As global sales of underwear is pegged to experience steady growth over the next three years, retailers are shifting their focus to selling more product online while brands are stepping up direct-to-consumer efforts — via e-commerce and physical stores.
The push comes as marketing and promotion of the segment has also shifted. There’s an invigorated approach to appeal to “everyday consumers” in advertisements, which has seen a greater push on digital channels via programmatic ads. And the role of influencers continues to play a critical part as shoppers turn to social media for inspiration.
From a product perspective, brands are offering greater choice and selection while there’s been a renewed focus on fit, style and comfort. Regarding the latter, brands have continued to innovate with microfibers and more breathable cotton.

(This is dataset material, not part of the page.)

# Thermal expansion and heat capacity: Sm4Au3Br11, polymorph S1

The nominal charges in Sm4Au3Br11 are Sm +2, Au +1 and Br -1.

For silhouettes, major brands such as Jockey, Hanesbrands and Fruit of the Loom are expanding their collections. Online consumers visiting jockey.com will find nine silhouettes in men’s and women’s and over 600 different styles. For men, new additions include low-rise briefs, full-rise briefs and bikinis.
Overall, the activewear component of the business continues to secure the strongest sales. And globally, China dominates the manufacturing. According to Statista, underwear sales are set to reach $60.6 billion this year, which is on track for a compounded annual growth rate of 2.5 percent through 2021. On a per capita basis in the U.S., this amounts to about $122 per person this year on underwear expenditures.
By channel, online sales garner about 18 percent of the total share, according to Statista. And that percentage is expected to grow to 24 percent by 2021. This online expansion is being supported by investments in e-commerce and related technologies as well as heavy marketing.
Brands are also keying into a consumer’s desire for solution-based shopping. Convenience is king while price and selection remain paramount. Fruit of the Loom, for example, offers “Fruit to Your Door,” which is a subscription-like service that can save shoppers 30 percent on products. The Memorial Day holiday sparked several sales like jockey.com’s recent 25 percent off sale for selected products. And online shoppers of Calvin Klein enjoyed 40 percent savings on men’s and women’s underwear for the holiday weekend.
With influencers, underwear brands are tapping all corners of social media. In January, Calvin Klein tapped the Kardashian-Jenner clan in its #MyCalvins global campaign, accessing the family’s dizzying social influence in the process. In the campaign, Kim Kardashian West, Khloé Kardashian, Kourtney Kardashian, Kendall Jenner and Kylie Jenner were featured in Calvin Klein Underwear and Calvin Klein Jeans. Photographed by Willy Vanderperre, the ads were one of the latest installments of the brand’s ongoing #MyCalvins initiative.
Victoria’s Secret continues to take advantage of their “Angels” throttling social presences, too. Recurring faces for the brand like Taylor Hill and Elsa Hosk — who tout 10.3 million and 4.4 million Instagram followers, respectively — regularly share behind-the-scenes footage of photo shoots for the brand and document their preparations for its annual fashion show, contributing to the flaming interest.
On the product development front, the underwear market has also seen some crossover. In April, men’s underwear brand Tommy John entered the women’s segment. The brand said the development of the line took two years, and it was built on “fit, fabric and function.” The collection is composed of two fabrics and the company said the offering has no visible panty lines and waistbands that don’t pinch. The collection is available in multiple cuts.
From here, industry experts see the segment continuing to grow. However, recent reports from Euromonitor and other firms suggest lower price points as well as margins. Except for men’s. An analysis from First Insight last year that studied data from the prior three years showed men’s underwear as the only segment that has seen a significant rise in average price points — of over 30 percent.
Researchers of the report said the men’s segment experienced a “design revolution” with Calvin Klein in the Eighties and later with John Varvatos’ boxer brief. Over time, the segment has expanded with brands doubling and tripling the number of styles offered. In the next year, analysts are expecting the men’s category to gain momentum as fabric performance takes center stage along with marketing that focuses on fit and comfort.